__Instructions to follow__. Everything from the line containing "constrained to the WO2" through the line containing "Hf in place" in the listing below should be copied exactly, and nothing more.
** Opening Material shown block **
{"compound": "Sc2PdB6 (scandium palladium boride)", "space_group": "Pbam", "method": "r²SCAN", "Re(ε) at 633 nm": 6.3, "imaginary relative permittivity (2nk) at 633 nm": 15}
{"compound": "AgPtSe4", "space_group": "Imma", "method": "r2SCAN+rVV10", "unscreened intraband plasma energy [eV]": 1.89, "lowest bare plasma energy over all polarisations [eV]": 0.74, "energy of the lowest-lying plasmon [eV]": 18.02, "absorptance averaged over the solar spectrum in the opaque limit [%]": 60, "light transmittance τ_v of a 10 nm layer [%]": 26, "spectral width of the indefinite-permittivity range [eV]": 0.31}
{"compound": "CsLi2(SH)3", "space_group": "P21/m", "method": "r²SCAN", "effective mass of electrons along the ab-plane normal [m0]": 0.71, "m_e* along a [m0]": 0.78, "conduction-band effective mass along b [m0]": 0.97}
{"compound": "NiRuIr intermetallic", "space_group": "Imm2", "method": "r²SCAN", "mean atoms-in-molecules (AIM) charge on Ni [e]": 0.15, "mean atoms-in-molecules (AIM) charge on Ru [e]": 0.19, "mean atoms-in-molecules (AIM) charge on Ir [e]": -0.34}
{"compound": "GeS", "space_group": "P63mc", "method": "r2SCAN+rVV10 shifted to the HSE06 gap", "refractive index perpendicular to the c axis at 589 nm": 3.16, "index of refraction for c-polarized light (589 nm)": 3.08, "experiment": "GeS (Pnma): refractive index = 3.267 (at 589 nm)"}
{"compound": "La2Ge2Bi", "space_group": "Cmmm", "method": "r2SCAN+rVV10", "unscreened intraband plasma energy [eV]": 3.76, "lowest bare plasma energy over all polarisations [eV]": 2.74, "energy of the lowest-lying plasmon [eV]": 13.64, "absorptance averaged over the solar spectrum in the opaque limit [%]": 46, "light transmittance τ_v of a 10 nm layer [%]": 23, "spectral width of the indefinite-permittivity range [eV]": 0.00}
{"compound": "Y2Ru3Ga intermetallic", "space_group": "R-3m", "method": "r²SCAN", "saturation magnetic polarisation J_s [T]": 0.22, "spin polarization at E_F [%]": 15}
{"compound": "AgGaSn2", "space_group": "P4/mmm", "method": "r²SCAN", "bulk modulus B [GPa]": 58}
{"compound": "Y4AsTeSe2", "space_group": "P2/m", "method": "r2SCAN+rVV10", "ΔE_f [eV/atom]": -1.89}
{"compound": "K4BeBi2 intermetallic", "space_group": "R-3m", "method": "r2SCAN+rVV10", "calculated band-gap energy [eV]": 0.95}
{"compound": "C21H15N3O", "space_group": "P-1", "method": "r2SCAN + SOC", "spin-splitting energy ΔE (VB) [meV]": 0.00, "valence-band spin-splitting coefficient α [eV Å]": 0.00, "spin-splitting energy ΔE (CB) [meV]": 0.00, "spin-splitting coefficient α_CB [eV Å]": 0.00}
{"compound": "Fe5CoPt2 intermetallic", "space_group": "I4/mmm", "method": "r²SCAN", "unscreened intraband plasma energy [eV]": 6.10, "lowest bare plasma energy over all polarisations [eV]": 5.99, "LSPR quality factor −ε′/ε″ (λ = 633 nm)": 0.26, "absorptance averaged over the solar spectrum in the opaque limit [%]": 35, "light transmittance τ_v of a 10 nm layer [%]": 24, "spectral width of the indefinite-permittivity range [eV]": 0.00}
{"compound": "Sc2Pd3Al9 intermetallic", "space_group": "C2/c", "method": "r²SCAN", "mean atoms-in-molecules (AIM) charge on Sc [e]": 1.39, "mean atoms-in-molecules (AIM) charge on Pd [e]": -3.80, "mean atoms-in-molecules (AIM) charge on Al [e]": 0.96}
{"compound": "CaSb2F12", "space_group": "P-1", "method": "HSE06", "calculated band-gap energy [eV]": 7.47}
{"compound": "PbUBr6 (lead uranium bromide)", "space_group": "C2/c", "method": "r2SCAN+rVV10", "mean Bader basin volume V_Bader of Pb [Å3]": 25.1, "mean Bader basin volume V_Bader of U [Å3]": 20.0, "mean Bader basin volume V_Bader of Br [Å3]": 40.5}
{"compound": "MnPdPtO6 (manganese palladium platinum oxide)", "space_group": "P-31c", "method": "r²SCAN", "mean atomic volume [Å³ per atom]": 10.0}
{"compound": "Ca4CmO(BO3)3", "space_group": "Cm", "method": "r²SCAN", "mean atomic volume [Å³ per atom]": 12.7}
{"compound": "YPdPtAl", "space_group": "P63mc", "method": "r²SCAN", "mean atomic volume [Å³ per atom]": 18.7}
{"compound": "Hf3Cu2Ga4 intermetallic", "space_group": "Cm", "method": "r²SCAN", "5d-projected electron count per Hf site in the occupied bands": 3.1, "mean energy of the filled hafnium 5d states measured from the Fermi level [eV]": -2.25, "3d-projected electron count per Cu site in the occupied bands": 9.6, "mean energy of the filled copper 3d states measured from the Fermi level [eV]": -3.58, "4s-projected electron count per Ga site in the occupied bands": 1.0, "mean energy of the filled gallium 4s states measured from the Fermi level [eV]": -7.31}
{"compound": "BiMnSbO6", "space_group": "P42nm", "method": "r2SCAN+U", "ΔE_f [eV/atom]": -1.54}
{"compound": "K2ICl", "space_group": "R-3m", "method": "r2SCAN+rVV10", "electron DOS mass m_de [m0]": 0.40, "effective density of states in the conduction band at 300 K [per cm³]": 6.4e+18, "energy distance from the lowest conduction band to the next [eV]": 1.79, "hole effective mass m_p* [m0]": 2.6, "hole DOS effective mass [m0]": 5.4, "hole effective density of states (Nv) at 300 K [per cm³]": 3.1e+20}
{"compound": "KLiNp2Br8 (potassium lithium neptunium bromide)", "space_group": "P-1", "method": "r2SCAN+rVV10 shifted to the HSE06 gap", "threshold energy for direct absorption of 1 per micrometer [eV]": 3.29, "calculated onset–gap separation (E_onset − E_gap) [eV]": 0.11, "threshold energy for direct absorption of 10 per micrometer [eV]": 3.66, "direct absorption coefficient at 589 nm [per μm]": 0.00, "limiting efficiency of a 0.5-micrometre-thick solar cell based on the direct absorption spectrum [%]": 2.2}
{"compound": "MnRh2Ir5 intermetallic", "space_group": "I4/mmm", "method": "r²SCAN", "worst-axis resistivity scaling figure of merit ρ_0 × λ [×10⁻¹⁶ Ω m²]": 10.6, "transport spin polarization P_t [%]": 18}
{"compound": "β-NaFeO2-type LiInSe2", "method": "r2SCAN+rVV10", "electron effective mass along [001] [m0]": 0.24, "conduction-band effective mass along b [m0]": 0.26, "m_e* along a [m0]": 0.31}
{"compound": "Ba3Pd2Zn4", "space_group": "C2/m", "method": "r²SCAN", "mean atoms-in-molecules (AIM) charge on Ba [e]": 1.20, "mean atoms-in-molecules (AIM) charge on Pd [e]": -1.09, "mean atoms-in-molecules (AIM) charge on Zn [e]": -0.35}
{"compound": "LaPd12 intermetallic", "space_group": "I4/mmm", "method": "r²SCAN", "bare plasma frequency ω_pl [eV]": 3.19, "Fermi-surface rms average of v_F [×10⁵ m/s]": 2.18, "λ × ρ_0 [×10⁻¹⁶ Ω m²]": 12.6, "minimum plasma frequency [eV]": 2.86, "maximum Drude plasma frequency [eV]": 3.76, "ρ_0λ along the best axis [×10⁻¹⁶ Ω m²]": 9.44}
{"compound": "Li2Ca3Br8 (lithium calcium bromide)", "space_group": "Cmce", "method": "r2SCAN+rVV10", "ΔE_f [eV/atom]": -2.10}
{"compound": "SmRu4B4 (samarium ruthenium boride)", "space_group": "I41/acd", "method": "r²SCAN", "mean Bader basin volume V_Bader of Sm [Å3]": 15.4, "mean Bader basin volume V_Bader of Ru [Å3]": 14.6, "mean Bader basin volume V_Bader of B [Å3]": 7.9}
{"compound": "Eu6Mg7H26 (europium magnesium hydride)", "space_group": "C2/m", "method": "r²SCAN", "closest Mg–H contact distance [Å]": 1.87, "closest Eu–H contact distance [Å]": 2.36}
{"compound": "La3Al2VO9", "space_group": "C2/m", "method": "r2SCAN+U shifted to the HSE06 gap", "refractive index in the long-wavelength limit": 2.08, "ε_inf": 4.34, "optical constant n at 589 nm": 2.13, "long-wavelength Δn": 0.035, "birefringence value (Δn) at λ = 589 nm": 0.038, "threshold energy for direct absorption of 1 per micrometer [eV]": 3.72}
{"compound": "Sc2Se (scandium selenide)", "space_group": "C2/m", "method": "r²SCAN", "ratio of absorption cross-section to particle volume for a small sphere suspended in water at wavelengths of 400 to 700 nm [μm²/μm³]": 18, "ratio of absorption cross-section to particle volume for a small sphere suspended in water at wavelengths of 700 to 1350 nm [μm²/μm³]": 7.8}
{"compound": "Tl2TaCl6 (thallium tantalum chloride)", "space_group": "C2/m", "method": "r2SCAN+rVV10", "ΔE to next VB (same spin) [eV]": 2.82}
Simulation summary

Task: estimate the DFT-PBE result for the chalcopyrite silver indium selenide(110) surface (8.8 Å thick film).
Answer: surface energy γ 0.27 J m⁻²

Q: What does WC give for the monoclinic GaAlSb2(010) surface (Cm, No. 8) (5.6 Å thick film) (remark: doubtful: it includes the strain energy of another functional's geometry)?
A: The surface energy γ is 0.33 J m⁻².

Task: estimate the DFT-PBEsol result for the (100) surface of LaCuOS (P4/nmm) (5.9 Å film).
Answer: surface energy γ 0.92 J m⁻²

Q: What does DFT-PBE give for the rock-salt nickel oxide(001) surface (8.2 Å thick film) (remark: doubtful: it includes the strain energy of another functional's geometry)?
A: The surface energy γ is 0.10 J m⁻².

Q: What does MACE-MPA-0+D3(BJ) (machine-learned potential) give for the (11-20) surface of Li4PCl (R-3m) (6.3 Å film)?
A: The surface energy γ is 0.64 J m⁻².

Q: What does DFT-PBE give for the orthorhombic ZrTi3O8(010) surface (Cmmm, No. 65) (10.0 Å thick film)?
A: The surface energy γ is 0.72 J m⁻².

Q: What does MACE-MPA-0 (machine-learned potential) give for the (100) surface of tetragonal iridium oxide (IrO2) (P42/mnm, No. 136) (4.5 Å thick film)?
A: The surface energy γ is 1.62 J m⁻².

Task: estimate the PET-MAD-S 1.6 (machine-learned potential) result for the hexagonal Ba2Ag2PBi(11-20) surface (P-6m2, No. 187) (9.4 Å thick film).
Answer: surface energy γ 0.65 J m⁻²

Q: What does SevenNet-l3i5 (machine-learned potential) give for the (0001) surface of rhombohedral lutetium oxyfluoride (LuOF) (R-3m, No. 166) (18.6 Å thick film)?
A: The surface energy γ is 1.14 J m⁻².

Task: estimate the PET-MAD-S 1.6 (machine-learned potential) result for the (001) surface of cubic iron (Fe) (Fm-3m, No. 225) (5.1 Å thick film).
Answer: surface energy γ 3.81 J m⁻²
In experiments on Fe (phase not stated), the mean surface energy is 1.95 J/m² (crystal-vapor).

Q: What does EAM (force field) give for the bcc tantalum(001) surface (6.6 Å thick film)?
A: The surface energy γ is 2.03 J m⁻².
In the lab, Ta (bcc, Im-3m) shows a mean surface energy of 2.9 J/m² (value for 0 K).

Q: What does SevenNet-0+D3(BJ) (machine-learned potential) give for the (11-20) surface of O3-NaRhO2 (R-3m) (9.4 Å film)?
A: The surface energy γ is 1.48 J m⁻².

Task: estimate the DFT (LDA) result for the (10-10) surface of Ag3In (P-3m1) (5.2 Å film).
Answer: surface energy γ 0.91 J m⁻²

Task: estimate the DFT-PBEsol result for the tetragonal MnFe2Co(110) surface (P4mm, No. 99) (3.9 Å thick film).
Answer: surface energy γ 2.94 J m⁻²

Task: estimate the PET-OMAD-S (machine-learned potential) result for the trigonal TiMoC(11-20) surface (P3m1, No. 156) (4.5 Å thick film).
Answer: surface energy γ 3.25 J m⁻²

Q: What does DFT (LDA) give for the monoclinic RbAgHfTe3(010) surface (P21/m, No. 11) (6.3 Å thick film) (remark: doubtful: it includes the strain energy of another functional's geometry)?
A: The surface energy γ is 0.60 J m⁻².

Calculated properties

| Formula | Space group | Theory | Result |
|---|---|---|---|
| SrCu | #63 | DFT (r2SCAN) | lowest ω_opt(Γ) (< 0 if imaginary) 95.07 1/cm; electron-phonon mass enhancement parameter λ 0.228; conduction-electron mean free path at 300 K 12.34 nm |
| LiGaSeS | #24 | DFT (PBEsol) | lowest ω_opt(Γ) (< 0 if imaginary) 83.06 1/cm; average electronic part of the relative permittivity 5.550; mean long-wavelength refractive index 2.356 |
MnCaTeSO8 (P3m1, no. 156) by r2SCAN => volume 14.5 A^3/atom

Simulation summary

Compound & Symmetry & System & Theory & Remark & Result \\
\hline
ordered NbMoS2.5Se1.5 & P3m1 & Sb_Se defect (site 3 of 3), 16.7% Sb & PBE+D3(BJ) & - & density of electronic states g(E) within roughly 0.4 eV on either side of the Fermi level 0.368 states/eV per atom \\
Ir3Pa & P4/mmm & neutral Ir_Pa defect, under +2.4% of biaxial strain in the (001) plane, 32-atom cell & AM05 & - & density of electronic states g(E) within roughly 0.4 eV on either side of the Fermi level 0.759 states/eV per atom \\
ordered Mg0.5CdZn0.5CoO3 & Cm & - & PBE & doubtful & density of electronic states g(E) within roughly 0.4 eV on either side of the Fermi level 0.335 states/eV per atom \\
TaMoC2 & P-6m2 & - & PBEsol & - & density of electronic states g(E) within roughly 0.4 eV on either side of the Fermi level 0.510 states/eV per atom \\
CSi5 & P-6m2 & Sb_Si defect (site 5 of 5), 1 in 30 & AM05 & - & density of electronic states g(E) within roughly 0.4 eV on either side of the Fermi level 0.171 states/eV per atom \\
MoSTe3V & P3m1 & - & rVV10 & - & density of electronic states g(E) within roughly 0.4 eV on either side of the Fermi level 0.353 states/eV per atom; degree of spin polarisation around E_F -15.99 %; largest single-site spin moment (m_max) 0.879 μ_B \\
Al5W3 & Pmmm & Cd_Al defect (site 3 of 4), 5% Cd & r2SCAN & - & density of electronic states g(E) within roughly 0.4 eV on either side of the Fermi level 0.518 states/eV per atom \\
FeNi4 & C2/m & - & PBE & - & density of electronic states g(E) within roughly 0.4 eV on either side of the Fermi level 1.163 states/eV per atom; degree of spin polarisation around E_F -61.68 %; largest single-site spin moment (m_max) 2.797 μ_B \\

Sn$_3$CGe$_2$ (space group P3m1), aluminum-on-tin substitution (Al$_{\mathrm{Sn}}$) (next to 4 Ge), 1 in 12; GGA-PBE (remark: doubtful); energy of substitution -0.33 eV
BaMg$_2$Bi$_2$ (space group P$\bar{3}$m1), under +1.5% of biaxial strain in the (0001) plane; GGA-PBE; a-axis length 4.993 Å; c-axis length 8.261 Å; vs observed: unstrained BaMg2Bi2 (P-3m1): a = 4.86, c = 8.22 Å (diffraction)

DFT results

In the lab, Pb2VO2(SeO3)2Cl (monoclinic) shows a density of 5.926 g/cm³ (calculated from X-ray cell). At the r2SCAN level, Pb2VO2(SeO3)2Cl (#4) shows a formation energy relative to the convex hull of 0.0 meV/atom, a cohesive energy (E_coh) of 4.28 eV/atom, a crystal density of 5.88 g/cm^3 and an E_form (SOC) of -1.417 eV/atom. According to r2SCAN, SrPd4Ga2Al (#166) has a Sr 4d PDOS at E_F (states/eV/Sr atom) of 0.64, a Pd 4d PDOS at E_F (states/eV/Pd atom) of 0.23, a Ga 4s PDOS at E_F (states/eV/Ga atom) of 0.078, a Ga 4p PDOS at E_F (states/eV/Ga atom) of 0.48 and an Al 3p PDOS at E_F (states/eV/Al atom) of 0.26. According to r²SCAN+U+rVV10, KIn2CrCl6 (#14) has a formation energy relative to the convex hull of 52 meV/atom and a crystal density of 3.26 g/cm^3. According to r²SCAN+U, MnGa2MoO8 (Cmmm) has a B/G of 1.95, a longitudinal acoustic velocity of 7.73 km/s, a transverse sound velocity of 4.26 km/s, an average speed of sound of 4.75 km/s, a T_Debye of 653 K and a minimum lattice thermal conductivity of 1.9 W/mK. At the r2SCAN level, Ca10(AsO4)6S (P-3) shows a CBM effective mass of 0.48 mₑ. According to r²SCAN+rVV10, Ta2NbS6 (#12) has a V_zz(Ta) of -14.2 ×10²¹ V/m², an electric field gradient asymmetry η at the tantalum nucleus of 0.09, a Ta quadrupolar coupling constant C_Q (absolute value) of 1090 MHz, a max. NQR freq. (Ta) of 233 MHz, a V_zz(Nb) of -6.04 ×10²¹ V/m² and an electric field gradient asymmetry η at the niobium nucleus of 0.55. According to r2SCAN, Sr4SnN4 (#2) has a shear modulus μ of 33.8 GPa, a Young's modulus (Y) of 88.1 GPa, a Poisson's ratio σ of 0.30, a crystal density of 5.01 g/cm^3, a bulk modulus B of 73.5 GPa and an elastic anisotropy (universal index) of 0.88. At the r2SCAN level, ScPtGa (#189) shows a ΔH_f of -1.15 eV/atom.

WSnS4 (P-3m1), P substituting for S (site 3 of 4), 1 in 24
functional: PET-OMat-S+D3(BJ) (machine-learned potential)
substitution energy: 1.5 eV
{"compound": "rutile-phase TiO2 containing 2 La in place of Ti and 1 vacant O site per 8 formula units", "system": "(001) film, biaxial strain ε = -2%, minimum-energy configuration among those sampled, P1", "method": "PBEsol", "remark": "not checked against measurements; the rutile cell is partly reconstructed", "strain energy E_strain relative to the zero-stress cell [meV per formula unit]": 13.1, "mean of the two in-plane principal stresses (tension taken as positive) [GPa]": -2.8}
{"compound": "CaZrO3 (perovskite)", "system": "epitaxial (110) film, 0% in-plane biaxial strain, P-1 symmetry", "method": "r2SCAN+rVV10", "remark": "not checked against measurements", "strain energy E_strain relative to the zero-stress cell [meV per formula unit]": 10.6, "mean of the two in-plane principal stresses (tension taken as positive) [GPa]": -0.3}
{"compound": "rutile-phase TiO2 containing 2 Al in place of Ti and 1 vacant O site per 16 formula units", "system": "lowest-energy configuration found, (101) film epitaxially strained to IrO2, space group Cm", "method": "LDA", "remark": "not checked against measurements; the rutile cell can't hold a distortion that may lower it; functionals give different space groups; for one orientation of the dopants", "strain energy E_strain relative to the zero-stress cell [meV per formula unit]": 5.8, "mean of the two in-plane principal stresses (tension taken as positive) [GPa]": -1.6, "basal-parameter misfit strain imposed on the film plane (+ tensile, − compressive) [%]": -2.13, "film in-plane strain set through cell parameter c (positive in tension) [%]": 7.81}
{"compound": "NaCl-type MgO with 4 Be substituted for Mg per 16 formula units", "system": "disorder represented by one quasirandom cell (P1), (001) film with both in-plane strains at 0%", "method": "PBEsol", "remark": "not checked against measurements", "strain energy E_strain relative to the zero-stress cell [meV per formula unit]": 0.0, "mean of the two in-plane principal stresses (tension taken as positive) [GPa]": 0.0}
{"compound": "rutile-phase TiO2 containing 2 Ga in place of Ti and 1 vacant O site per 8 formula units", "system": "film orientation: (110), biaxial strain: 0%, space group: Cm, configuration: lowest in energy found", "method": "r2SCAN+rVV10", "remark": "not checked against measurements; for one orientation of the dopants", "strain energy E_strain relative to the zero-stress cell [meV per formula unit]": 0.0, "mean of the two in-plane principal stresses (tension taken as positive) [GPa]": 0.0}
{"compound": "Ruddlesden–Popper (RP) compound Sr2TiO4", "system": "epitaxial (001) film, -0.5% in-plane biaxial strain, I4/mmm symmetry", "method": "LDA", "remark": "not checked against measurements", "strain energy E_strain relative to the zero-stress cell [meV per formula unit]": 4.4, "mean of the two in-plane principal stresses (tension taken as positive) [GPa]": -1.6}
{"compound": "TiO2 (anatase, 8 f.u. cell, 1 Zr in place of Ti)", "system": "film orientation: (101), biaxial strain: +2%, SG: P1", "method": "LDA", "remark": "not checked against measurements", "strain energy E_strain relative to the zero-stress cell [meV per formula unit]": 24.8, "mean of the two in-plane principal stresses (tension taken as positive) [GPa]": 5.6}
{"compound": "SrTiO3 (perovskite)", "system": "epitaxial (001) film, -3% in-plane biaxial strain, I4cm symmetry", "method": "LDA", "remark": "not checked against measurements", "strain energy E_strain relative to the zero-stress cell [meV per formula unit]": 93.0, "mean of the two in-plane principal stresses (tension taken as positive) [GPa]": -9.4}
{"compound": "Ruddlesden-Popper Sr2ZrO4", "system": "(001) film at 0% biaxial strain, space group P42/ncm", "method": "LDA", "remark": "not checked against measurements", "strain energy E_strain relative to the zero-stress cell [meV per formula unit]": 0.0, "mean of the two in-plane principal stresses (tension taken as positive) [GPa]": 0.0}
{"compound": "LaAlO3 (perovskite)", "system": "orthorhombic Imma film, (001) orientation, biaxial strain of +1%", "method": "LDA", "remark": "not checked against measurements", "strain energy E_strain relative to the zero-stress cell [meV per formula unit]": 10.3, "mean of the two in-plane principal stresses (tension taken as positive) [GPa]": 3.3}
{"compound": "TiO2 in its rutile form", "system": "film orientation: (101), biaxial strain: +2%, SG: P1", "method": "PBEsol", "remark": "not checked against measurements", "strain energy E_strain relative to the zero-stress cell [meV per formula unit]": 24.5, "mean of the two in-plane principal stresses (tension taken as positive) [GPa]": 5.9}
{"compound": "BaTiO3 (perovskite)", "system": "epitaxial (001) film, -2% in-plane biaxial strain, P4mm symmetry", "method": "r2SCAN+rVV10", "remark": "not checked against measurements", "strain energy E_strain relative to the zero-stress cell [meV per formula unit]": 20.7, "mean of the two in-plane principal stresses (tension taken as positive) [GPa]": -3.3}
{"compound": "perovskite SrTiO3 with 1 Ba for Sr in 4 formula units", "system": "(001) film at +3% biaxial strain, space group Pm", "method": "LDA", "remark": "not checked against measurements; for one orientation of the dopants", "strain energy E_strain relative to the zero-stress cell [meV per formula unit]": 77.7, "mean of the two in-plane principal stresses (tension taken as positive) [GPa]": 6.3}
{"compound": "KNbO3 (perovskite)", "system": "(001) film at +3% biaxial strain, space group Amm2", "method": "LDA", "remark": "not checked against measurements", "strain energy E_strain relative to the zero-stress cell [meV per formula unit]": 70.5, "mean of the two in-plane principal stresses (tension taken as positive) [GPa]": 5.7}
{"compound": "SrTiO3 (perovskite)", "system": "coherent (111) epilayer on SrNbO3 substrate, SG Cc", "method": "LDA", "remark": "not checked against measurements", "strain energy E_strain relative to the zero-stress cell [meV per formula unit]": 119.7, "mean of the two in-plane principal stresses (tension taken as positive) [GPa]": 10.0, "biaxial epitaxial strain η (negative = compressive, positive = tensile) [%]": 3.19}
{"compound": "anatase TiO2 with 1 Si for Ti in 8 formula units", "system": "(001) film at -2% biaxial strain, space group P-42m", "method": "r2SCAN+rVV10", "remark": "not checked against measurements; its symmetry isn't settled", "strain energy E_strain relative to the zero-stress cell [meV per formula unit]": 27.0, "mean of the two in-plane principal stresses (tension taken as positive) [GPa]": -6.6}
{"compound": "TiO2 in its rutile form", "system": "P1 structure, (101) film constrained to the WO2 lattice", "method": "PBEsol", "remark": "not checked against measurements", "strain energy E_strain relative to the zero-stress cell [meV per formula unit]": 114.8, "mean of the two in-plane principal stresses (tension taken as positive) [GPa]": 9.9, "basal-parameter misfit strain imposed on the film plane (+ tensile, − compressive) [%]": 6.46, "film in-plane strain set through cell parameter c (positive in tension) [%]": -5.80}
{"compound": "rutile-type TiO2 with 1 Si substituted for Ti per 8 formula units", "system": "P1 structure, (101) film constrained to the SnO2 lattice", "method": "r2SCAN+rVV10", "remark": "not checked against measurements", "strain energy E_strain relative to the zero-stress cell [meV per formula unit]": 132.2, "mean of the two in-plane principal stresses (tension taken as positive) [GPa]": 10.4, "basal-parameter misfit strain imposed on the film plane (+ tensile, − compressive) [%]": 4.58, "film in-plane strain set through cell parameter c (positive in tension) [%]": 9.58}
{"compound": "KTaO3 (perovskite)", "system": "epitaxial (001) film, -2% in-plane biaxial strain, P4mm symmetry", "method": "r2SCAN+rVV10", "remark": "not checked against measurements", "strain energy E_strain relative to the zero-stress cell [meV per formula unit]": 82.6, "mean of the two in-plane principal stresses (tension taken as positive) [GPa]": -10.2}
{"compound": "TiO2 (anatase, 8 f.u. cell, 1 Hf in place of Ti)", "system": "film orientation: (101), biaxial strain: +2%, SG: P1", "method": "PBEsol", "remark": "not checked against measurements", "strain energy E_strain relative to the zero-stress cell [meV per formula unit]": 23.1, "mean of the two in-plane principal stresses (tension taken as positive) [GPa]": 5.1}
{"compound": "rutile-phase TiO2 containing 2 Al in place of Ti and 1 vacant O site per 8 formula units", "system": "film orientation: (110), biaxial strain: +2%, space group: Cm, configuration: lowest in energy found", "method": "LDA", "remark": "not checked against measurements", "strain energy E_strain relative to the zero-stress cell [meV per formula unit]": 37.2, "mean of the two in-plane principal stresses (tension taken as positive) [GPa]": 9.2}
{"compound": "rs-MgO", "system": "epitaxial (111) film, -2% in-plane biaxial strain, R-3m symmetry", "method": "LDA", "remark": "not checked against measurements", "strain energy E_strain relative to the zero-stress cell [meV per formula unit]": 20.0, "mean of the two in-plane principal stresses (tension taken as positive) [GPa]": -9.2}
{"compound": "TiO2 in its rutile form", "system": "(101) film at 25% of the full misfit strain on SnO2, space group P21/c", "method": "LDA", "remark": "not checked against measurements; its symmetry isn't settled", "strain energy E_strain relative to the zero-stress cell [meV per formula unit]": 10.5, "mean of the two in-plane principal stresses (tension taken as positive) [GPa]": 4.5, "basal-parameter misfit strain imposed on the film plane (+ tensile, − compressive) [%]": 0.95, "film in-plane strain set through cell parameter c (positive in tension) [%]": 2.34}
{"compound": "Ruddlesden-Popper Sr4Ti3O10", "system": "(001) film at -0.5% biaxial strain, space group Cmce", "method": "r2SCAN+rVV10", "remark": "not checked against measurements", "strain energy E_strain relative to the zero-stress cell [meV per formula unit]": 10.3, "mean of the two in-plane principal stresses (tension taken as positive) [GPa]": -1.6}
** Closing Material shown block **
__Written response__.
{"compound": "TiO2 in its rutile form", "system": "P1 structure, (101) film constrained to the WO2 lattice", "method": "PBEsol", "remark": "not checked against measurements", "strain energy E_strain relative to the zero-stress cell [meV per formula unit]": 114.8, "mean of the two in-plane principal stresses (tension taken as positive) [GPa]": 9.9, "basal-parameter misfit strain imposed on the film plane (+ tensile, − compressive) [%]": 6.46, "film in-plane strain set through cell parameter c (positive in tension) [%]": -5.80}
{"compound": "rutile-type TiO2 with 1 Si substituted for Ti per 8 formula units", "system": "P1 structure, (101) film constrained to the SnO2 lattice", "method": "r2SCAN+rVV10", "remark": "not checked against measurements", "strain energy E_strain relative to the zero-stress cell [meV per formula unit]": 132.2, "mean of the two in-plane principal stresses (tension taken as positive) [GPa]": 10.4, "basal-parameter misfit strain imposed on the film plane (+ tensile, − compressive) [%]": 4.58, "film in-plane strain set through cell parameter c (positive in tension) [%]": 9.58}
{"compound": "KTaO3 (perovskite)", "system": "epitaxial (001) film, -2% in-plane biaxial strain, P4mm symmetry", "method": "r2SCAN+rVV10", "remark": "not checked against measurements", "strain energy E_strain relative to the zero-stress cell [meV per formula unit]": 82.6, "mean of the two in-plane principal stresses (tension taken as positive) [GPa]": -10.2}
{"compound": "TiO2 (anatase, 8 f.u. cell, 1 Hf in place of Ti)", "system": "film orientation: (101), biaxial strain: +2%, SG: P1", "method": "PBEsol", "remark": "not checked against measurements", "strain energy E_strain relative to the zero-stress cell [meV per formula unit]": 23.1, "mean of the two in-plane principal stresses (tension taken as positive) [GPa]": 5.1}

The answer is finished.